WORK ORDER
In the article on the Lisbon City Council's homelessness plan, which movement elected the municipal deputy Daniela Serralha?

TEXT FOR ANALYSIS
━━━━━━

Lisbon City Council evaluates homelessness plan and hopes for more support

Lisbon City Council evaluates homelessness plan and hopes for more support

Homeless depressed beggar on the street

Lisbon City Councilor for Human and Social Rights, Sofia Athayde, said today that she hopes Social Security will also increase its support for organizations that experience difficulties in accompanying homeless people.

“Under my leadership, the amount was increased from 19 to 21 euros, in a meeting with the entities and in agreement with the entities,” said Sofia Athayde, adding that Social Security, which reimburses the “same entities, will also have to follow” the municipality’s increase.

The councillor elected by the PSD/CDS-PP/MPT/PPM/Aliança coalition was speaking at the Lisbon Municipal Assembly’s (AML) standing committee on Human and Social Rights, Citizenship and Transparency and Combating Corruption, in a hearing via videoconference, as part of the proposal for the Municipal Plan for Homeless People (PMPSSA) 2024-2030.

Unattached municipal deputy Daniela Serralha, elected by the Cidadãos por Lisboa (CPL) movement, asked the councillor if there were plans to increase support for non-governmental organizations that accompany homeless people in the city of Lisbon, who complain that “the amount is manifestly little, it’s manifestly low” in relation to what they receive.

“The associations are distressed, the situation in the city is blatant, it’s frightening,” she said.

━━━━━━

SOURCE MATERIAL
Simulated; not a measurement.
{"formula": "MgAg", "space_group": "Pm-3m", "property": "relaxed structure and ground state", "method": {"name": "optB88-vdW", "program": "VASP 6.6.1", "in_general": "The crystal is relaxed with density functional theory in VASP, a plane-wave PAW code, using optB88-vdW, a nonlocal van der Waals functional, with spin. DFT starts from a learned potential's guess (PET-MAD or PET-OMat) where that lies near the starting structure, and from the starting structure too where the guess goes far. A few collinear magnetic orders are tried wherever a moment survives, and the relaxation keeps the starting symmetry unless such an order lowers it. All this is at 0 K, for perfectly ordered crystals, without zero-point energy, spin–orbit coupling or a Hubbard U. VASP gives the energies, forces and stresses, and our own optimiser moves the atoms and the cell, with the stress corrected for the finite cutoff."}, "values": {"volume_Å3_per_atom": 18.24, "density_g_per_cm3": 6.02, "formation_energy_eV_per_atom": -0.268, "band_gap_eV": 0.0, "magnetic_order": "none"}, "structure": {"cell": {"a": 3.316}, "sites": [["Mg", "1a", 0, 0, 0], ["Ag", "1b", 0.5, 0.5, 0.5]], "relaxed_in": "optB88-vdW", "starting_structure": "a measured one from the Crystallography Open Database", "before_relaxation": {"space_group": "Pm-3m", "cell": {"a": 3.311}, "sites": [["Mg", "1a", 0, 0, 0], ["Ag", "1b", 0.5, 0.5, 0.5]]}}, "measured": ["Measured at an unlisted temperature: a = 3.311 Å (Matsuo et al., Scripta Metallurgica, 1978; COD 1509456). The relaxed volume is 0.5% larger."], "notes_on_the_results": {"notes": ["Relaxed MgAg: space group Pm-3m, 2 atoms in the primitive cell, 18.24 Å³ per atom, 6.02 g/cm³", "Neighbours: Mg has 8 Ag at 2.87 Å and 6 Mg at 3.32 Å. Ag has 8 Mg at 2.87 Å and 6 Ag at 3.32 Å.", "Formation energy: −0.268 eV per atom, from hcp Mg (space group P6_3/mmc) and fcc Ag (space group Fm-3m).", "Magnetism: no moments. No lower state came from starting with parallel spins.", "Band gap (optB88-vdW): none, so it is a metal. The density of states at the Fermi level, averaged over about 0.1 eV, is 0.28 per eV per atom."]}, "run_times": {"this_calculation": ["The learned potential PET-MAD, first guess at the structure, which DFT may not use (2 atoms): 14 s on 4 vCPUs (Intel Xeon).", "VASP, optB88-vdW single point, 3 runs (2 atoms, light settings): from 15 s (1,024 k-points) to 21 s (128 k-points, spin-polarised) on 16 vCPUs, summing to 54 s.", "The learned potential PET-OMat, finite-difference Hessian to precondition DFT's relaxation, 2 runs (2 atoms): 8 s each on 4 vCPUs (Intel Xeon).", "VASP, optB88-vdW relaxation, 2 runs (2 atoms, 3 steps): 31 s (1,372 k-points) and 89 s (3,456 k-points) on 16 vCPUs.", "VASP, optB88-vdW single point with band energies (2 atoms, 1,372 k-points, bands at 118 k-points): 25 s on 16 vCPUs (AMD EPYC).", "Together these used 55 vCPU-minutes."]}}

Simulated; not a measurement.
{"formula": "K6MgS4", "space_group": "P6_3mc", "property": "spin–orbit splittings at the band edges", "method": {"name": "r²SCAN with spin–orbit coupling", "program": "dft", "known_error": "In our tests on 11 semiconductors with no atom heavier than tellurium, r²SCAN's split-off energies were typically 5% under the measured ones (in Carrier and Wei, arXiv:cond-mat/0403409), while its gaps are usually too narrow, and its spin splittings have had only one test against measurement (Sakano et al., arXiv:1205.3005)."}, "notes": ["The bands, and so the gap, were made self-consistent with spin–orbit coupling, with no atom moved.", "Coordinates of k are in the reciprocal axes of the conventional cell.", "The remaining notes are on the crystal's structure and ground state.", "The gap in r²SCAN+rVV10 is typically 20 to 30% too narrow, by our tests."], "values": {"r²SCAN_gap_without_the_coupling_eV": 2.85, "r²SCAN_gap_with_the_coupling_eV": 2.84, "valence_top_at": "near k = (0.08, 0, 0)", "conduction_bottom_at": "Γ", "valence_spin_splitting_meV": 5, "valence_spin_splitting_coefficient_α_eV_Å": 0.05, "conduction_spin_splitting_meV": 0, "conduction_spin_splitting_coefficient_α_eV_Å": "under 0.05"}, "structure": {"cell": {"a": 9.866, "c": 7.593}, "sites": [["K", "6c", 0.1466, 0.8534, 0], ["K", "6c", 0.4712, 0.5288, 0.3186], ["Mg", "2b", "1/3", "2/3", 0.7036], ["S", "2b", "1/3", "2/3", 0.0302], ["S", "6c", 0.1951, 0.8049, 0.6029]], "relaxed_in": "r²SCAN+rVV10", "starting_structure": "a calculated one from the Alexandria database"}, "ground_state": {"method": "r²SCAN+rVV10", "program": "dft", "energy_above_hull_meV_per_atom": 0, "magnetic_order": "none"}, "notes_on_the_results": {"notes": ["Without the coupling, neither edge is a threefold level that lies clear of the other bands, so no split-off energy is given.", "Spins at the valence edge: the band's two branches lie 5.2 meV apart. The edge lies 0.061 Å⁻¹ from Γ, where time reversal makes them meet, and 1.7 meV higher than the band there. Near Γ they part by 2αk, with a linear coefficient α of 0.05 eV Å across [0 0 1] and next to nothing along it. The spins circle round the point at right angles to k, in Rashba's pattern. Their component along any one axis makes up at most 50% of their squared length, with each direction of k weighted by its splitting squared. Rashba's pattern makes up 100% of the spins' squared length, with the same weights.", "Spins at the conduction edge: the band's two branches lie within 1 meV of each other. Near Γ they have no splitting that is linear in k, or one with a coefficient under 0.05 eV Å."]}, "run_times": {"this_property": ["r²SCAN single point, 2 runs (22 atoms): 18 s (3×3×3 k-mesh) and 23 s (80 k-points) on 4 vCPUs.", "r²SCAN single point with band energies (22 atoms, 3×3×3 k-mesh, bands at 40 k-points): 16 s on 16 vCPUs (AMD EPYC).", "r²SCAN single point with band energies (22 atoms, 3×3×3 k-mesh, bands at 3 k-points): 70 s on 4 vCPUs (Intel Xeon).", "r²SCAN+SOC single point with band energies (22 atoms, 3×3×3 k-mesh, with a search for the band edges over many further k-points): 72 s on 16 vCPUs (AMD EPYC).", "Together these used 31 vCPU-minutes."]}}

━━━━━━

EXERCISE OUTPUT
The Cidadãos por Lisboa (CPL) movement.